*What is needed*:
For the records that follow, please set down exactly the lines between the one holding "electron SBH shift: -0.403 eV" and the one holding "Answer: energy of formation -2.55 eV/atom", inclusive, and only those.

*Exercise data*:
──────
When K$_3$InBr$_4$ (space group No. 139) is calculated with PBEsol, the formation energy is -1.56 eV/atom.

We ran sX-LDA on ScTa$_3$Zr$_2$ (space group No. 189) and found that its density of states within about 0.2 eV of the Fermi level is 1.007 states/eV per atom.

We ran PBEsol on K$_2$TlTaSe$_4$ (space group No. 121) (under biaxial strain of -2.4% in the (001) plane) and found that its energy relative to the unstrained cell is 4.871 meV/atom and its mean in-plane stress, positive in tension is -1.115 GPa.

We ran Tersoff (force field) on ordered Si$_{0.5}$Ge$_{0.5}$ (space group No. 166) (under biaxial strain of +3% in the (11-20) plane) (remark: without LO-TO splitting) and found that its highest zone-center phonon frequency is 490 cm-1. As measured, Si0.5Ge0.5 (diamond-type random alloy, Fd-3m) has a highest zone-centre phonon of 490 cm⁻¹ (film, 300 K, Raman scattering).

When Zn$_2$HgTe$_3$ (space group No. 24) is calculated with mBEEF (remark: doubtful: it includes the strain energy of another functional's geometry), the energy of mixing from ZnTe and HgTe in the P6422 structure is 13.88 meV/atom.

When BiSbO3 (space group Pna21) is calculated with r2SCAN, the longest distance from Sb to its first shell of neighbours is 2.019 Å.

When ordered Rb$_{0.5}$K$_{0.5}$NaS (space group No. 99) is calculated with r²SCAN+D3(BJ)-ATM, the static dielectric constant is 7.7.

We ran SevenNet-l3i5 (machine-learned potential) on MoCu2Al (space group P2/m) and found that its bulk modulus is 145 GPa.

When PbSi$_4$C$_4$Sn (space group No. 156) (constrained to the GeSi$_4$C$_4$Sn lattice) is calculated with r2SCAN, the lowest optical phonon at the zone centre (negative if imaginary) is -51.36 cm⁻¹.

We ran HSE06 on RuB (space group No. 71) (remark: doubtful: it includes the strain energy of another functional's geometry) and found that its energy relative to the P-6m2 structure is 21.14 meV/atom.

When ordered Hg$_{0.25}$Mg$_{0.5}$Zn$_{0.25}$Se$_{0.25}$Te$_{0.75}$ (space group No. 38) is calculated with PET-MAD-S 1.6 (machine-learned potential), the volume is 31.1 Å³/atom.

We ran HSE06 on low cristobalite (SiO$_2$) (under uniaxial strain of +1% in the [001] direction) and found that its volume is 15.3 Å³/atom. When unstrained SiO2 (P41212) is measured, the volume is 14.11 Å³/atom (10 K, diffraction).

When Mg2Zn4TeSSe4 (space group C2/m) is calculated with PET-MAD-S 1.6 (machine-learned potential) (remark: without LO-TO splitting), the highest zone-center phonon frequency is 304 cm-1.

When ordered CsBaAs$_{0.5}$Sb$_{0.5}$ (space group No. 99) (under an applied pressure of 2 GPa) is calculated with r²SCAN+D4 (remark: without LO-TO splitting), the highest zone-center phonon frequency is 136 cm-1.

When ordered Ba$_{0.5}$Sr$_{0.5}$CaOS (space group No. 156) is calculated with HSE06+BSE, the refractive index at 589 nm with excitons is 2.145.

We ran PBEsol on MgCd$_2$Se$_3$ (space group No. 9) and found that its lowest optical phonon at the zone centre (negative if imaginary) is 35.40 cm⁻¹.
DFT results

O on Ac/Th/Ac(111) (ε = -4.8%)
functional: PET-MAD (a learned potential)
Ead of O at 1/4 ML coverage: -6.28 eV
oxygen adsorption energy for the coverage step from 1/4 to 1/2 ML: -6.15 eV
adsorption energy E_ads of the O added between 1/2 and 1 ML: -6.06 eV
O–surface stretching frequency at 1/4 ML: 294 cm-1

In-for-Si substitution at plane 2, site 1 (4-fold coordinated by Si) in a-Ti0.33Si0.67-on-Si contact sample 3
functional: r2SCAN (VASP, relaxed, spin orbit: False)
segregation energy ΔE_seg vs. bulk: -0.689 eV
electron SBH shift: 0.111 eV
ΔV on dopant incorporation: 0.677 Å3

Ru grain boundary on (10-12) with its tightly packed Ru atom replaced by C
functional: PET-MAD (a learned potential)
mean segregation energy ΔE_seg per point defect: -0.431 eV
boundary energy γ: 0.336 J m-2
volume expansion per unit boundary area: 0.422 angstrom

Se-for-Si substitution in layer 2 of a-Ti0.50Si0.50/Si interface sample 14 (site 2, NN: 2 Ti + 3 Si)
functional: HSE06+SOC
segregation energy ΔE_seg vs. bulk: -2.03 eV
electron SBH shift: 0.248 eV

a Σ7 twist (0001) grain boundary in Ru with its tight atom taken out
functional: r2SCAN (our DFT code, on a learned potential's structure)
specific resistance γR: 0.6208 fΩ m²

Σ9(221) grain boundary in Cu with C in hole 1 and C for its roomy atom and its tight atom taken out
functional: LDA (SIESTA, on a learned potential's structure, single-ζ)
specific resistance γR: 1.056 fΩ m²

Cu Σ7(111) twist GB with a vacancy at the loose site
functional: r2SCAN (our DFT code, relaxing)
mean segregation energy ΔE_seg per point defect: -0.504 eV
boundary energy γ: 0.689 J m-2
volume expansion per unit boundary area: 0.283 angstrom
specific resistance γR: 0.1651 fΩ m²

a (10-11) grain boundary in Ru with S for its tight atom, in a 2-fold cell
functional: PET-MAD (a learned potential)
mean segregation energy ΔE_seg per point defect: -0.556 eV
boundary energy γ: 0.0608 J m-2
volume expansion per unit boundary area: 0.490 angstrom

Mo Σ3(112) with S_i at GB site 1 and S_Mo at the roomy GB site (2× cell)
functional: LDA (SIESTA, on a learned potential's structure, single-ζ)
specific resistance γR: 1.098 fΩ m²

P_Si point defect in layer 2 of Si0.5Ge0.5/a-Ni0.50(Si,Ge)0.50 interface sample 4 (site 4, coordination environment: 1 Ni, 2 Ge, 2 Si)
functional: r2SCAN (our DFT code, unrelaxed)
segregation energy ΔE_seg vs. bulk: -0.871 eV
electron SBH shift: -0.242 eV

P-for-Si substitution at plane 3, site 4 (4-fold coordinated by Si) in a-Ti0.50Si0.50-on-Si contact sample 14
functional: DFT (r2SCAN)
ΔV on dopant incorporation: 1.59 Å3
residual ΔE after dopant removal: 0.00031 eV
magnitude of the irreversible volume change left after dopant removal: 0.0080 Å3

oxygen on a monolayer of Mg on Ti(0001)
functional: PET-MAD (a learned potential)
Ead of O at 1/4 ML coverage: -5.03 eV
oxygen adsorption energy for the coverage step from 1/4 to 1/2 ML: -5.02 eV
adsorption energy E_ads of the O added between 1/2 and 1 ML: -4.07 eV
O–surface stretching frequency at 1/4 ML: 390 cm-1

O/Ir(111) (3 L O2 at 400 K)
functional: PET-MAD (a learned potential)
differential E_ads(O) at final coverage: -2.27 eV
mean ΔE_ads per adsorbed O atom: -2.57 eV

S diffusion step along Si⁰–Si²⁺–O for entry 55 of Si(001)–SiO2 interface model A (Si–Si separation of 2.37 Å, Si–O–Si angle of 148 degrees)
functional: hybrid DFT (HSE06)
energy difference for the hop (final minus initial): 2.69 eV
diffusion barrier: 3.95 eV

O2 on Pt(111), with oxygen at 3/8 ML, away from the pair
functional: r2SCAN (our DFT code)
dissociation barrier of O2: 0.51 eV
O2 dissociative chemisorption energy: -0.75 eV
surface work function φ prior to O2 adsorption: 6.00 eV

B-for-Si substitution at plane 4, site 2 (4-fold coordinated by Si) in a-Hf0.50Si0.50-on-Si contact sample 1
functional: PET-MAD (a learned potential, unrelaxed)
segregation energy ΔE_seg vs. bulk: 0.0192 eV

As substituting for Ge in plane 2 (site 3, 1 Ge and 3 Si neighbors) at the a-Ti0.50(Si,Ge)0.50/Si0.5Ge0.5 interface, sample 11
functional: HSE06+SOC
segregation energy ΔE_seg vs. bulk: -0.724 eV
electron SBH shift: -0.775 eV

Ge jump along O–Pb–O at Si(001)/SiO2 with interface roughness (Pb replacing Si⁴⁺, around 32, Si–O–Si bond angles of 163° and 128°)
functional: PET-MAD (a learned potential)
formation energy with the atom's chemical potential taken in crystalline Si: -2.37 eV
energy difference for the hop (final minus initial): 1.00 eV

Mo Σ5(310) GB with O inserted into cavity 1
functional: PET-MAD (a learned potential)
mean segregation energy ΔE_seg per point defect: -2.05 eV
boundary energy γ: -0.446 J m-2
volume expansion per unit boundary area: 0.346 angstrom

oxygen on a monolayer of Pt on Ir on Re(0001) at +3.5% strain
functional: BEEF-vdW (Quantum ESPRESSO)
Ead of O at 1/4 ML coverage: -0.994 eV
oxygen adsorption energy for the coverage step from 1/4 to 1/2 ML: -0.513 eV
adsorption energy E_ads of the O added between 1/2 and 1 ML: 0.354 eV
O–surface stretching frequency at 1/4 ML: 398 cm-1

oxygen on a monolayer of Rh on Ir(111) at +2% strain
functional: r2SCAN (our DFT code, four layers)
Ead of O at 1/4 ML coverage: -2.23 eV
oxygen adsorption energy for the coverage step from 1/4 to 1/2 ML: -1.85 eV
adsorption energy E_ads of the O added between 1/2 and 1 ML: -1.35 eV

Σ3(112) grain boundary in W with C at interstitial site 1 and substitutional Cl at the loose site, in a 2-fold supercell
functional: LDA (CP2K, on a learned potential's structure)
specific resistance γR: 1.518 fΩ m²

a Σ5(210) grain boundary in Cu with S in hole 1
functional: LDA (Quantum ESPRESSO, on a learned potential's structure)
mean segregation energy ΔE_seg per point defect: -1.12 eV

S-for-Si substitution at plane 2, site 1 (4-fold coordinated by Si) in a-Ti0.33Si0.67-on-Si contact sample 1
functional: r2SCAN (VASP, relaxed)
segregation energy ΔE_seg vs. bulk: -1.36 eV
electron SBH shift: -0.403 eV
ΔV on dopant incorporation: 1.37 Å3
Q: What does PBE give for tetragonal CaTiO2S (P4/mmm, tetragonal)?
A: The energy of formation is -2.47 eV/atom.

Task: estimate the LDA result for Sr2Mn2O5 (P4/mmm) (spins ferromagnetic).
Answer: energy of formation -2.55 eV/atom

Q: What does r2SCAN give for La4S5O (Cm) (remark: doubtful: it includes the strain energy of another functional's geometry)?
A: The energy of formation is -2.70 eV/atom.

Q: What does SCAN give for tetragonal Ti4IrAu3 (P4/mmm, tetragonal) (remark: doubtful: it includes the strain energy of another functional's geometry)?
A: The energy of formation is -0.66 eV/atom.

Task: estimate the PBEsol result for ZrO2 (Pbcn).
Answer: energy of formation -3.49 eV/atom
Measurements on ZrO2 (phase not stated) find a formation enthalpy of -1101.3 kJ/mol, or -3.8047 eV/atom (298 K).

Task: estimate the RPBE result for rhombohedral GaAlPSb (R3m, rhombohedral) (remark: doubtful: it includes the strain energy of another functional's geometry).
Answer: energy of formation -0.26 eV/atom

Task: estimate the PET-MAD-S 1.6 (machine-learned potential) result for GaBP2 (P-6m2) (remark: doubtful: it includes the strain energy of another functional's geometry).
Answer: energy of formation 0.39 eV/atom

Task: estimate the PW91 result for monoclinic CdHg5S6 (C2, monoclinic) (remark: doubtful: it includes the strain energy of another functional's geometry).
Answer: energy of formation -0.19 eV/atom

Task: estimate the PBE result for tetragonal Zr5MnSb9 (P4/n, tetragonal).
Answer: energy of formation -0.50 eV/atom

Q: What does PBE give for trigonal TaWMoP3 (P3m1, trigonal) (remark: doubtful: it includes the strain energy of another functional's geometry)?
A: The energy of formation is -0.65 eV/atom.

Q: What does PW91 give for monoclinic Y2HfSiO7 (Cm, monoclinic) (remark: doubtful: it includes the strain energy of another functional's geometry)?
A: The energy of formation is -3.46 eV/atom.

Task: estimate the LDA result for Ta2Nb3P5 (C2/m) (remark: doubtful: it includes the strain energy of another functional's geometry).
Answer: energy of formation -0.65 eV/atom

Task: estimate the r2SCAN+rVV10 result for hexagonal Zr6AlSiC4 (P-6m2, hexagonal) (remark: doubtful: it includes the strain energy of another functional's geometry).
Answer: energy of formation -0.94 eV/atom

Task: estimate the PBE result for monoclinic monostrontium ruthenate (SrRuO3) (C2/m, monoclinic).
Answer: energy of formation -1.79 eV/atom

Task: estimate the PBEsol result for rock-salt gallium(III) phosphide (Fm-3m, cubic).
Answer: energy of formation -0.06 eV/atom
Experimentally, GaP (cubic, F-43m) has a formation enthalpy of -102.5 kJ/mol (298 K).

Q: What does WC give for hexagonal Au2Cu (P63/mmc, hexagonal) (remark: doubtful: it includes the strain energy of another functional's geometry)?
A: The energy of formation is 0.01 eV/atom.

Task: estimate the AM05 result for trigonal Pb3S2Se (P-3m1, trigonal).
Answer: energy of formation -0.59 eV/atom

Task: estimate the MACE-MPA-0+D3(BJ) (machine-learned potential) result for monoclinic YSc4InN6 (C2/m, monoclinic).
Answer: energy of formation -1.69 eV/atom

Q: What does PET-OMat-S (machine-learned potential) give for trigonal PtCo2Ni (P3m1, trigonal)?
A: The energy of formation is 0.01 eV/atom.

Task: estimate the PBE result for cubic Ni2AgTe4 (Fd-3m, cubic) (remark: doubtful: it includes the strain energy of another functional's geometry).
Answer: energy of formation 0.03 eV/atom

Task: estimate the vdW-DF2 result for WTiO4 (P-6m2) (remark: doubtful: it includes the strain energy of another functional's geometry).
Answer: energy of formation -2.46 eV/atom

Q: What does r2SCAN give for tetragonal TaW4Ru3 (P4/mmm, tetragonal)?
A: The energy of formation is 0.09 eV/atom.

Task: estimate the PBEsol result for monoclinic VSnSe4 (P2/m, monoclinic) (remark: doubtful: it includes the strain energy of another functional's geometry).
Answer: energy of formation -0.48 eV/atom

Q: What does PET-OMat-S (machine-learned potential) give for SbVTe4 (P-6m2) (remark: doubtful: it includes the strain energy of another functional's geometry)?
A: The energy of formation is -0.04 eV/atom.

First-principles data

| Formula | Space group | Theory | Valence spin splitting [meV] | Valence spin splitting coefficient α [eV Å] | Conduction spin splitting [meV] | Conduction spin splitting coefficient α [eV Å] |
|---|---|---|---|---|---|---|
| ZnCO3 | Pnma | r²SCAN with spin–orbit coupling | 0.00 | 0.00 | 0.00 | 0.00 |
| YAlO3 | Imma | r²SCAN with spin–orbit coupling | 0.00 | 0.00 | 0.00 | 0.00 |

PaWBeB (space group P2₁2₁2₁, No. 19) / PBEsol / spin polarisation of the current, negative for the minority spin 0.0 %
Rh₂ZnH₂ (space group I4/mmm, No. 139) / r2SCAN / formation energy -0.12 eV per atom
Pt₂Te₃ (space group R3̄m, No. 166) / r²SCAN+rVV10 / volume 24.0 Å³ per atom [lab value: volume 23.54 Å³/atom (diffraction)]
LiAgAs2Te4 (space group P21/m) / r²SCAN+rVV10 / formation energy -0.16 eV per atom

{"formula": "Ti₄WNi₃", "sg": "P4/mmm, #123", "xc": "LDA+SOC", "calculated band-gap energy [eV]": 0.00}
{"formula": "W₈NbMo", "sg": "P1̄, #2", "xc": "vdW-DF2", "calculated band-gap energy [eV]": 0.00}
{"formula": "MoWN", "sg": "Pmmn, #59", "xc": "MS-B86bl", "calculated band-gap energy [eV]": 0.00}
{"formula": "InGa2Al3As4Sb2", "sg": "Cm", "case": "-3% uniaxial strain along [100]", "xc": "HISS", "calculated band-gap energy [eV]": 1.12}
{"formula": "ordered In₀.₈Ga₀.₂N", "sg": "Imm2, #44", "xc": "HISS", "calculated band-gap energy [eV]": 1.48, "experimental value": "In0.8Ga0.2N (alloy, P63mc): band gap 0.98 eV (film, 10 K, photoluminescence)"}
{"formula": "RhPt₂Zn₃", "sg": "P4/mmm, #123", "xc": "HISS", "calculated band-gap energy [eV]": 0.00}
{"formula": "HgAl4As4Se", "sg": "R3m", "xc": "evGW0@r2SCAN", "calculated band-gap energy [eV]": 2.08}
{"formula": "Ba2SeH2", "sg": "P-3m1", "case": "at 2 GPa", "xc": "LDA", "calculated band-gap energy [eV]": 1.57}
──────
*Solution for this task*:
electron SBH shift: -0.403 eV
ΔV on dopant incorporation: 1.37 Å3
Q: What does PBE give for tetragonal CaTiO2S (P4/mmm, tetragonal)?
A: The energy of formation is -2.47 eV/atom.

Task: estimate the LDA result for Sr2Mn2O5 (P4/mmm) (spins ferromagnetic).
Answer: energy of formation -2.55 eV/atom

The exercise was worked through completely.